HMRC announced yesterday that it estimated the tax gap at £35bn for 2009/10, a fall of about £4bn on the previous year. PKF called for ‘greater investment in HMRC to reduce this shortfall more rapidly in the future’.

John Cassidy, tax investigation and dispute resolution partner at PKF, said HMRC’s figure was an educated guess. ‘But progress to date has not been as rapid as it should have been considering the size of the budget deficit.’

Temporary VAT reduction accounts for smaller tax gap, says HMRC

A ‘staggering rate of return’

A raft of new measures announced since the spending review suggest that HMRC recognises this and has made ‘a deliberate effort to pick up the pace’, Cassidy said. But he questioned whether those measures went far enough.

‘HMRC is spending £917m to raise an additional £7bn in revenue each year by 2014/15 which, if successful, will translate into a staggering rate of return on that initial investment. Looking at it in these terms, there is a strong argument for pumping even more funding into HMRC as the resulting benefits – which will accrue each year – far outweigh the one-off costs.

‘Given the estimated size of the tax gap, we are a very long way from seeing diminishing returns on such activity.’

Initiatives

HMRC said in Measuring Tax Gaps 2011 that the £4bn decrease was mainly due to a reduction in the VAT gap since 2008/09, following a temporary reduction in the standard rate of VAT.

But the CIOT said the new estimate suggested that recent government initiatives were having an effect.

‘According to the government, tax evasion and other illegal activity are costing the exchequer three times as much as tax avoidance. The CIOT has long argued that HMRC needs to put more effort into investigating and prosecuting those who seek to evade tax. We support recent announcements of additional resources in this direction,’ said Gary Ashford, who represents the CIOT on the HMRC’s Compliance Reform Forum.

‘The tax gap figures show some £6bn a year being lost to errors and carelessness by taxpayers,’ the CIOT noted.

‘The CIOT believes that this is an area where professional tax advice is part of the solution. Tax advisers support their clients in keeping good records and producing accurate tax returns.’

Adam Craggs, Tax Partner at Reynolds Porter Chamberlain, said the figures suggested that ‘HMRC’s aggressive approach’ to tax evasion over the last few years was starting to pay off.

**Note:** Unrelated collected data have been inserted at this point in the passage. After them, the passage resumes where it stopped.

Task: estimate the PBE+U result for Ca₃RuCrO₆ (space group C2/c, No. 15).
Answer: V/N 12.5 Å3/atom

Task: estimate the rev-vdW-DF2 result for Pb8S3Se5 (space group Pm) (-1.6% biaxial strain in the (001) plane) (remark: doubtful: the gap is so narrow that the bands may be inverted).
Answer: electron band mass 0.19 m0

Q: What does r2SCAN meta-GGA give for Y₂SnSiO₇ (space group Cm, No. 8)?
A: The V/N is 14.3 Å3/atom.

Q: What does GW (G₀W₀@PBE) give for SrGeMoO₆ (space group P312, No. 149)?
A: The theoretical direct band gap is 3.574 eV.

Task: estimate the GW (G₀W₀@PBE) result for ordered Na₀.₅Li₀.₅NbO₃ (space group R3, No. 146).
Answer: theoretical direct band gap 4.765 eV

Task: estimate the GGA-PBEsol result for ordered SrHf₀.₅Ti₀.₅O₃ (space group P4/mmm, No. 123) (under 10 GPa pressure) (remark: doubtful).
Answer: hole effective mass (harmonic mean over directions) 1.186 m0

Q: What does GGA-PBEsol give for In4AlAs3Sb2 (space group Cm)?
A: The heat of formation is -0.16 eV/atom.

Q: What does r2SCAN+rVV10 give for CdSnO₂ (space group P4mm, No. 99) (under 3 GPa pressure)?
A: The unit cell dimension a is 3.852 Å, the c-axis lattice parameter is 4.187 Å, the density ρ is 7.032 g/cm3, the average nearest-neighbor distance ⟨dNN⟩ is 2.172 Å, the minimum first-shell coordination distance d_min of Sn is 2.150 Å and the largest Sn–ligand distance in the first coordination shell is 2.150 Å.

Q: What does r2SCAN meta-GGA give for a free-standing 2D crystal of TiSnSSe₃ (uniaxial Δa/a0 = +2%, with a the shortest lattice vector)?
A: The lowest zone-center optical phonon frequency (negative if imaginary) is -119.9 1/cm.

Q: What does PBE+U give for TlCo₆InO₈ (space group I4/m, No. 87)?
A: The net magnetization is 0.00 μB/atom.

Q: What does GGA-PBEsol give for ordered CdSe₀.₅Te₀.₅ (space group P3m1, No. 156) (+3% isotropic strain within the (0001) plane)?
A: The theoretical direct band gap is 0.241 eV.

Q: What does GGA-PBE give for Zr₂Fe₃In₃Sn (space group P6₃/mcm, No. 193)?
A: The V/N is 18.9 Å3/atom.

Task: estimate the GFN1-xTB (tight binding) result for ordered Mo₀.₅W₀.₅SSe (space group P-6m2, No. 187) (+1.5% isotropic strain within the (0001) plane).
Answer: hole effective mass (harmonic mean over directions) 0.999 m0, strain energy Es 4.828 meV per atom and mean in-plane normal stress in the tension-positive convention 2.769 GPa

Task: estimate the GGA-PBE result for Nb₂O₅ (space group Pmmn, No. 59) (+1.5% isotropic strain within the (010) plane).
Answer: theoretical band gap 2.24 eV
In the lab, unstrained Nb2O5 (U3O8 type) shows a band gap of 3.3 eV.

Q: What does GGA-PBEsol give for TiSiC₂ (space group P6₃mc, No. 186)?
A: The lowest zone-center optical phonon frequency (negative if imaginary) is 75.65 1/cm.

Q: What does GGA-PBE give for Sn₂Zn₅S₆Se (space group R3m, No. 160)?
A: The heat of formation is -0.58 eV/atom.

Q: What does GGA-PBEsol give for MgPb₃Zn₂Te₆ (space group P3m1, No. 156) (using the MgCd₃Zn₂Te₆ cell parameters)?
A: The average nearest-neighbor distance ⟨dNN⟩ is 2.735 Å and the average of the 4 shortest interatomic distances from the Pb site is 2.934 Å.

Task: estimate the GGA-PBEsol result for chalcopyrite CuInTe₂.
Answer: V/N 29.6 Å3/atom
Measurements on it find a volume of 29.33 Å³/atom (diffraction).

Task: estimate the GGA-PBEsol result for TiTaAlC (space group P-3m1, No. 164) (+3% isotropic strain within the (0001) plane).
Answer: V/N 14.5 Å3/atom

Task: estimate the mBJ result for SrPbTi₂O₆ (space group I4mm, No. 107) (-2.25% [001] uniaxial strain).
Answer: theoretical band gap 2.65 eV
Measurements on Pb0.5Sr0.5TiO3 (alloy) find an optical gap of 3.55 eV (film).

Q: What does GGA-PBE give for MgSnAs2 (space group Ima2)?
A: The V/N is 23.0 Å3/atom.

Task: estimate the GGA-PBE result for a free-standing 2D crystal of NbMoTe₄.
Answer: DOS within ~0.2 eV of EF 0.366 states/eV per atom

Task: estimate the r2SCAN meta-GGA result for InAl5N6 (space group P3m1) (on the lattice of InGa5N6).
Answer: average nearest-neighbor distance ⟨dNN⟩ 1.952 Å and average of the 4 shortest interatomic distances from the Al site 1.960 Å

Q: What does PBE+D3(BJ) give for WSSe (space group Pm, No. 6) (-3.6% isotropic strain within the (001) plane)?
A: The theoretical direct band gap is 0.932 eV.
In the lab, WSSe (alloy, P63/mmc) shows an optical gap of 1.77 eV (1 layer, micro-photoluminescence peak).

High profile prosecutions may help to reduce the tax gap further over the next few years, he said.

Craggs added: ‘A quick, cheap way to reduce the tax gap further would be to reduce the 50% tax rate, as the higher rate is encouraging a lot of high earners to structure their affairs so as to minimise their tax liability. A reduction in the top rate might bring them back into the fold, increasing overall tax revenue and reducing HMRC’s compliance costs.’

Pressure

Heather Self, Director at McGrigors, agreed that HMRC had ‘significantly stepped up the pressure’ on tax evaders.

‘It received an additional £900m in the spending review, and it will get 2,250 extra tax inspectors with a view to raising an additional £7bn per annum by the end of this Parliament. We need to start to see evidence that these resources are bearing fruit and that the tax gap is narrowing,’ she said.

‘HMRC needs to ensure that in trying to narrow the tax gap it does not trample on innocent taxpayers. HMRC has become more error-prone and heavy-handed in some respects over the last few years. My fear is that the pressure on HMRC to reduce evasion and avoidance may prompt it to adopt a blunderbuss approach.’

‘Simply wrong’

The Public and Commercial Services union claimed that HMRC’s figures ‘massively’ underestimated the problem. The union has maintained that its own research puts the tax gap at around £120bn. Richard Murphy, Director of Tax Research LLP and an adviser to the Tax Justice Network, calculated the PCS figure which has been cited by many anti-avoidance campaigners during the last 12 months.

Murphy argued that HMRC’s methodology on the direct tax gap was ‘simply wrong’. But as Tax Journal reported in March, he has accepted that his own methodology on corporate tax avoidance produces an estimate that inevitably includes an element of ‘legitimate’ tax planning.